Among the entries below, please repeat exactly and only the lines from the line containing "The crystal is hexagonal (P-6m2)." to the line containing "Tetragonal Co4Pd4Pt5 from first principles", both lines included.

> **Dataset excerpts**

───

Crystal record: HfFeCoIn (F-43m)

HfFeCoIn was derived from TiFeCoAl (F-43m) by replacing Al by In, then replacing Ti by Hf.

How was it computed?
Structure relaxed by PBEsol in the program VASP. Relaxed separately: the machine-learned potential PET-OMat-S, r2SCAN (VASP) and LDA (GPAW).

Computing times, on virtual CPUs of a shared Intel Xeon server
Method | k-points | One run
PBEsol (VASP) | 10×10×10 | not given
LDA (GPAW) | 10×10×10 | 5.7 min on 2 CPUs
r2SCAN (VASP) | 10×10×10 | not given
PET-OMat-S | n/a | under 1 s on 1 CPU
One run is the wall time to compute the 4-atom cell from scratch, at fixed geometry with those k-points, plus any analysis of its bands, orbitals and charges, which differs between methods.

The properties listed below are for a state with no moment on Co or Fe. The Fermi velocity is from interpolated bands, which at times puts it 10 to 20% too low. The density of states is a broadened average over interpolated bands, and can be 20% or more from the value at the Fermi level itself.

What does the calculation predict?
Property | PBEsol | PET-OMat-S | r2SCAN | LDA
Formation energy (eV/atom) | −0.240 | −0.177 | n/a | −0.303
Volume per atom (Å³) | 14.43 | 15.11 | 14.70 | 14.02
Bulk modulus (GPa) | n/a | 153 | n/a | n/a
Density of states at E_F (states/eV per atom) | 0.32 | n/a | 0.24 | 0.30
Shear modulus (GPa) | n/a | 90 | n/a | n/a
Debye temperature from elasticity (K) | n/a | 378 | n/a | n/a
Highest phonon at Γ (cm⁻¹) | 231 | 219 | 240 | n/a
Mean Fermi velocity (10⁵ m/s) | 2.3 | n/a | 2.0 | 2.4

It has no band gap in PBEsol, and the states at the Fermi level are mainly Fe d and Co d.

What is known of its stability?
At 0 K, PBEsol finds no imaginary vibration at the zone centre.

Where are the atoms?
The crystal is cubic (F-43m). Its primitive cell in fractional coordinates:
a, b, c = 4.338, 4.338, 4.338 Å; α, β, γ = 60°, 60°, 60°
In 0 0 0
Hf 0.5 0.5 0.5
Fe 0.25 0.25 0.25
Co 0.75 0.75 0.75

Computed properties of Ag3Br2Cl2 (P-1)

The starting structure is a calculated one from the Open Quantum Materials Database.

Method
We optimised the atoms and lattice with plane-wave r2SCAN in our DFT code, keeping the symmetry. We then ran the hybrid HSE06 (VASP) on the result. For comparison we relaxed it with PBEsol (our DFT code) and the machine-learned potential MACE-MPA-0.

Computing times, on virtual CPUs of a shared AMD EPYC server
Method | k-points | One run
r2SCAN (our DFT code) | 10×6×6 | 2.6 min on 1 CPU
r2SCAN (VASP) | 10×6×6 | not given
PBEsol (our DFT code) | 10×6×6 | 1.7 min on 1 CPU
r2SCAN+SOC (our DFT code) | 10×6×6 | 2.6 min on 6 CPUs
mBEEF (VASP) | 10×6×6 | not given
HSE06 (VASP) | 10×6×6 | not given
MACE-MPA-0 | n/a | under 1 s on 1 CPU
One run is the wall time to compute the 7-atom cell from scratch, at fixed geometry with those k-points, plus any analysis of its bands, orbitals and charges, which differs between methods. HSE06 (VASP) takes its exact exchange from every second k-point along each axis.

The formation energy's elemental references include the Br2 molecule. HSE06 tends to make a metal's bands too wide and its moments too large, so a GGA is often nearer to measurement. The density of states is a broadened average over interpolated bands, and can be 20% or more from the value at the Fermi level itself.

Structure
The crystal is triclinic, P-1 (No. 2), with a = 4.040 Å, b = 6.565 Å, c = 6.730 Å, α = 100.1°, β = 94.9°, γ = 99.9°. Its sites are Cl 2i (0.361, 0.745, 0.115); Br 2i (0.136, 0.245, 0.370); Ag 1a (0, 0, 0), 2i (0.739, 0.506, 0.252).

Stability
At 0 K, PBEsol finds no imaginary vibration at the zone centre.

Properties
Property | r2SCAN | HSE06 | PBEsol | MACE-MPA-0
Formation energy (eV/atom) | −0.578 | n/a | −0.429 | −0.501
Volume per atom (Å³) | 24.55 | n/a | 23.51 | 26.98
Bulk modulus (GPa) | n/a | n/a | 29 | 17
Density of states at E_F (states/eV per atom) | 0.30 | 0.23 | 0.28 | n/a
Shear modulus (GPa) | n/a | n/a | 10 | 7
Debye temperature from elasticity (K) | n/a | n/a | 157 | 137
Highest phonon at Γ (cm⁻¹) | n/a | n/a | 224 | 218

It has no band gap in r2SCAN, and the states at the Fermi level are mainly Ag d, Br p and Cl p. It has none in HSE06 either. Local-orbital vdW-DF2 in the program SIESTA disagrees on the density of states at E_F, giving 0.86 states/eV per atom.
Hexagonal ScTi6SnGe5 from first principles

This crystal was derived from ScMn6Sn6 (P6/mmm) by replacing Mn by Ti, then replacing 83.3% of the Sn by Ge in an ordered pattern.

Quantum ESPRESSO relaxed the cell in PBE, with PseudoDojo 0.4.1 norm-conserving PBE pseudopotentials, cutoffs of 80 Ry for the orbitals and 320 Ry for the density, and Gaussian smearing of 0.1 eV. A copy was also relaxed with the machine-learned potential MACE-MPA-0 and AM05 (VASP).

Computing times, on virtual CPUs of a shared server
Method | k-points | One run
PBE (Quantum ESPRESSO) | 6×6×3 | 2.8 min on 8 CPUs
AM05 (VASP) | 6×6×3 | not given
MACE-MPA-0 | n/a | under 1 s on 1 CPU
One run is the wall time to compute the 13-atom cell from scratch, at fixed geometry with those k-points, plus any analysis of its bands, orbitals and charges, which differs between methods.

The density of states is a broadened average over interpolated bands, and can be 20% or more from the value at the Fermi level itself.

The crystal is hexagonal (P-6m2). Its primitive cell in POSCAR format:
ScTi6SnGe5
1.0
5.4531 0 0
-2.7266 4.7226 0
0 0 9.1358
Sc Ti Ge Sn
1 6 5 1
Direct
0 0 0
0.5014 0.0029 0.7593
0.5014 0.4986 0.7593
0.9971 0.4986 0.7593
0.5014 0.0029 0.2407
0.5014 0.4986 0.2407
0.9971 0.4986 0.2407
0 0 0.7051
0 0 0.2949
0.6667 0.3333 0.5
0.3333 0.6667 0
0.6667 0.3333 0
0.3333 0.6667 0.5

At 0 K, MACE-MPA-0 finds no imaginary vibration in a supercell of 52 atoms.

Method | Formation energy (eV/atom) | Volume per atom (Å³) | Bulk modulus (GPa) | Density of states within 0.4 eV of E_F (states/eV per atom)
PBE | −0.495 | 18.10 | n/a | 0.88
MACE-MPA-0 | −0.515 | 17.69 | 103 | n/a
AM05 | −0.559 | 17.38 | n/a | 0.85

It has no band gap in PBE, and the states at the Fermi level are mainly Ti d.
Tetragonal Co4Pd4Pt5 from first principles

This crystal was modelled from Fe4Pd4Ni5 (I4/m) by replacing Ni by Pt, then replacing Fe by Co.

Method
We optimised the atoms and lattice with plane-wave PBEsol in VASP, keeping the symmetry. We then ran r2SCAN (Quantum ESPRESSO) and SCAN+rVV10 (VASP) on the result. For comparison we relaxed it with the machine-learned potential PET-OMat-S.

Computing times, on virtual CPUs of a shared Intel Xeon server
Method | k-points | One run
PBEsol (VASP) | 8×8×8 | not given
r2SCAN (Quantum ESPRESSO) | 8×8×8 | 59 min on 16 CPUs
SCAN+rVV10 (VASP) | 8×8×8 | not given
PET-OMat-S | n/a | under 1 s on 1 CPU
One run is the wall time to compute the 13-atom cell from scratch, at fixed geometry with those k-points, plus any analysis of its bands, orbitals and charges, which differs between methods.

SCAN+rVV10 is the meta-GGA SCAN with nonlocal correlation for dispersion forces. The density of states is a broadened average over interpolated bands, and can be 20% or more from the value at the Fermi level itself. The spins were started parallel, and another order may lie lower.

Properties
Property | Method and value
Spin moment per atom (μB) | PBEsol gives 0.83, r2SCAN gives 0.92, SCAN+rVV10 gives 0.82
Volume per atom (Å³) | PBEsol gives 13.64, PET-OMat-S gives 14.25
Bulk modulus (GPa) | PET-OMat-S gives 179
Density of states within 0.4 eV of E_F (states/eV per atom) | PBEsol gives 1.16, r2SCAN gives 0.79, SCAN+rVV10 gives 0.76

It has no band gap in PBEsol, and the states at the Fermi level are mainly Co d and Pt d. The force field EAM disagrees on the bulk modulus, giving 250 GPa.

Stability
At 0 K, PET-OMat-S finds no imaginary vibration in a supercell of 26 atoms.

Structure
data_Co4Pd4Pt5
_symmetry_space_group_name_H-M 'I4/m'
_symmetry_Int_Tables_number 87
_cell_length_a 9.677
_cell_length_b 9.677
_cell_length_c 3.788
_cell_angle_alpha 90
_cell_angle_beta 90
_cell_angle_gamma 90
loop_
_atom_site_label
_atom_site_fract_x
_atom_site_fract_y
_atom_site_fract_z
Co1 0.1587 0.2326 0
Pt1 0 0 0
Pt2 0.3067 0.4525 0
Pd1 0.3813 0.082 0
Crystal record: ScTiPt2 (Amm2)

ScTiPt2 was built from ScTaPt2 (Amm2; itself made from ZrSi by substitution) by replacing Ta by Ti.

GPAW relaxed the cell in PBEsol, with GPAW's PBE PAW data sets, plane waves to 550 eV, Gaussian smearing of 0.1 eV. A copy was also relaxed with the machine-learned potential MACE-MPA-0.

Computing times, on virtual CPUs of a shared server
Method | k-points | One run
PBEsol (GPAW) | 8×14×14 | 3.5 min on 8 CPUs
MACE-MPA-0 | n/a | under 1 s on 1 CPU
One run is the wall time to compute the 4-atom cell from scratch, at fixed geometry with those k-points, plus any analysis of its bands, orbitals and charges, which differs between methods.

The density of states is a broadened average over interpolated bands, and can be 20% or more from the value at the Fermi level itself. The Fermi velocity is from interpolated bands, which at times puts it 10 to 20% too low.

The crystal is orthorhombic, Amm2 (No. 38), with a = 4.355 Å, b = 3.083 Å, c = 9.973 Å. Its sites are Sc 2b (1/2, 0, 0.355); Ti 2a (0, 0, 0.643); Pt 2a (0, 0, 0.911), 2b (1/2, 0, 0.092).

Formation energy (eV/atom): PBEsol gives −0.997, MACE-MPA-0 gives −1.027
Volume per atom (Å³): PBEsol gives 16.74, MACE-MPA-0 gives 17.25
Bulk modulus (GPa): MACE-MPA-0 gives 147
Density of states at E_F (states/eV per atom): PBEsol gives 0.77
Mean Fermi velocity (10⁵ m/s): PBEsol gives 3.2

It has no band gap in PBEsol.

At 0 K, MACE-MPA-0 finds no imaginary vibration in a supercell of 64 atoms.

Hexagonal HfFePd from first principles

The starting structure is that of HfPtGa (P-62c), with Ga replaced by Fe, and Pt replaced by Pd.

Method
VASP relaxed the atoms and the lattice in PBE, with PBE PAW potentials (Fe_pv, Pd, Hf_pv), a 520 eV cutoff, Gaussian smearing of 0.1 eV and 4×4×4 k-points along the computed cell's own vectors. The spins are collinear and spin–orbit coupling is left out, so no moment has an orbital part. An atom's moment is the part within a sphere round it, so the atoms' moments needn't add up to the cell's. In a test, such moments on V to Ni lay typically 0.2 to 0.4 μB from measured ordered moments. In a test, a search of spin orders like the one below ended with antiparallel spins for three in four known antiferromagnets, and with parallel ones for seven in eight ferromagnets.

Computing times, on virtual CPUs of a shared Intel Xeon server
Method | k-points | Work | Runs | Total CPU time
PBE (VASP) | 4×4×4 | 1 cell of 18 atoms, relaxed | 5 | 2.7 h
A total includes any relaxation, mostly from another method's geometry, and further runs for band edges, spin states, other properties or references, whose cells and meshes can differ.

A machine-learned potential finds that the relaxed structure, once disturbed, distorts and gains about 15 meV per atom or more. The PBE formation energy is against the pure elements, each relaxed by the same method, and has no fitted corrections. In a test on known compounds, such values lay typically 0.05 eV per atom from measured enthalpies, and over 0.18 in one case of ten. It doesn't show whether the crystal is stable against other compounds.

Structure
The crystal is hexagonal (P-62c). Its 18-atom cell in POSCAR format:
HfFePd
1.0
7.1897 0 0
-3.5949 6.2265 0
0 0 6.6412
Fe Pd Hf
6 6 6
Direct
0.272 0 0
0.272 0 0.5
0 0.272 0.5
0 0.272 0
0.728 0.728 0
0.728 0.728 0.5
0.6667 0.3333 0.5391
0 0 0.75
0.6667 0.3333 0.9609
0.3333 0.6667 0.0391
0.3333 0.6667 0.4609
0 0 0.25
0.4061 0.3691 0.25
0.5939 0.963 0.75
0.3691 0.4061 0.75
0.037 0.6309 0.75
0.963 0.5939 0.25
0.6309 0.037 0.25

Spin moments in μB, in the same order of atoms:
PBE: 2.52 2.52 2.52 2.52 2.52 2.52 0.02 0.16 0.02 0.02 0.02 0.16 −0.31 −0.31 −0.31 −0.31 −0.31 −0.31

Results
Property | Method and value
Net spin moment of the 18-atom cell | PBE gives 13.03 μB
Formation energy | PBE gives −0.250 eV/atom
Volume | PBE gives 16.52 Å³ per atom

In PBE the state given has parallel spins, and no gap or one of under 0.1 eV. Its spins started with sizes of 3 μB on Fe. The crystal was first relaxed from a start with parallel spins, and two other patterns of signs were then tried at that geometry. The first state is the one given. The nearest other had antiparallel spins that don't cancel, with a net moment of 4.00 μB for this cell, and lay 71 meV per atom of Fe above it. An order that wasn't tried may lie lower. The relaxation kept the symmetry of the atoms and their starting spins. Any distortions of under 0.02 Å were then averaged out.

Crystal record: LiSc4Co2 (R-3m)

This crystal was built from MgSc4Ir2 (R-3m) by replacing Mg by Li, then replacing Ir by Co.

How was it computed?
Structure relaxed by PBEsol in our DFT code. Relaxed separately: the hybrid HSE06 (our DFT code), the machine-learned potential PET-OMat-S and r2SCAN (our DFT code).

Computing times, on virtual CPUs of a shared AMD EPYC server
Method | k-points | One run
PBEsol (our DFT code) | 10×10×10 | 38 s on 1 CPU
r2SCAN (our DFT code) | 10×10×10 | 40 s on 1 CPU
HSE06 (our DFT code) | 8×8×8 | 44 s on 8 CPUs
PET-OMat-S | n/a | under 1 s on 1 CPU
PBEsol+DMFT (w2dynamics) | 8×8×8 | not given
One run is the wall time to compute the 7-atom cell from scratch, at fixed geometry with those k-points, plus any analysis of its bands, orbitals and charges, which differs between methods. DMFT's k-points and times are for primitive cells, which can have fewer atoms, and one run covers its bands and all the iterations of its loop.

The properties listed below are for a state with no moment on Co. HSE06 tends to make a metal's bands too wide and its moments too large, so a GGA is often nearer to measurement. The density of states is a broadened average over interpolated bands, and can be 20% or more from the value at the Fermi level itself.

What does the calculation predict?
Property | PBEsol | HSE06 | PET-OMat-S | r2SCAN
Formation energy (eV/atom) | −0.142 | 0.009 | −0.154 | −0.060
Volume per atom (Å³) | 17.23 | 17.76 | 18.03 | 17.83
Bulk modulus (GPa) | 82 | 82 | 73 | 79
Density of states at E_F (states/eV per atom) | 0.91 | 0.53 | n/a | 0.70
Shear modulus (GPa) | 18 | 25 | 18 | 24
Debye temperature from elasticity (K) | 270 | 318 | 275 | 310
Highest phonon at Γ (cm⁻¹) | 428 | 445 | 418 | 439

It has no band gap in PBEsol. It has none in HSE06 either. OFR2 in the program VASP has no result, as it failed a test of convergence. Dynamical mean-field theory (PBEsol+DMFT in w2dynamics; U = 7.3 eV and J = 0.88 eV on Co d) describes the paramagnet at 600 K. Such results depend on U and J. The paramagnet is a Fermi liquid. It has a mass enhancement of 1.0 and no large unscreened d moment.

What is known of its stability?
At 0 K, PBEsol finds no imaginary vibration at the zone centre.

Where are the atoms?
The crystal is trigonal (R-3m). Its primitive cell in extended XYZ format, in Å:
7
Lattice="-4.4692 0 0 2.2346 -3.8705 0 2.2346 1.2902 6.9706" pbc="T T T"
Li 0 0 0
Sc 0 0 2.731
Sc 0 -2.58 4.239
Sc -2.235 -1.29 1.002
Sc 2.235 -1.29 5.969
Co 0 0 5.292
Co 0 -2.58 1.678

───

> **RESULT OF THE EXERCISE**
The crystal is hexagonal (P-6m2). Its primitive cell in POSCAR format:
ScTi6SnGe5
1.0
5.4531 0 0
-2.7266 4.7226 0
0 0 9.1358
Sc Ti Ge Sn
1 6 5 1
Direct
0 0 0
0.5014 0.0029 0.7593
0.5014 0.4986 0.7593
0.9971 0.4986 0.7593
0.5014 0.0029 0.2407
0.5014 0.4986 0.2407
0.9971 0.4986 0.2407
0 0 0.7051
0 0 0.2949
0.6667 0.3333 0.5
0.3333 0.6667 0
0.6667 0.3333 0
0.3333 0.6667 0.5

At 0 K, MACE-MPA-0 finds no imaginary vibration in a supercell of 52 atoms.

Method | Formation energy (eV/atom) | Volume per atom (Å³) | Bulk modulus (GPa) | Density of states within 0.4 eV of E_F (states/eV per atom)
PBE | −0.495 | 18.10 | n/a | 0.88
MACE-MPA-0 | −0.515 | 17.69 | 103 | n/a
AM05 | −0.559 | 17.38 | n/a | 0.85

It has no band gap in PBE, and the states at the Fermi level are mainly Ti d.
Tetragonal Co4Pd4Pt5 from first principles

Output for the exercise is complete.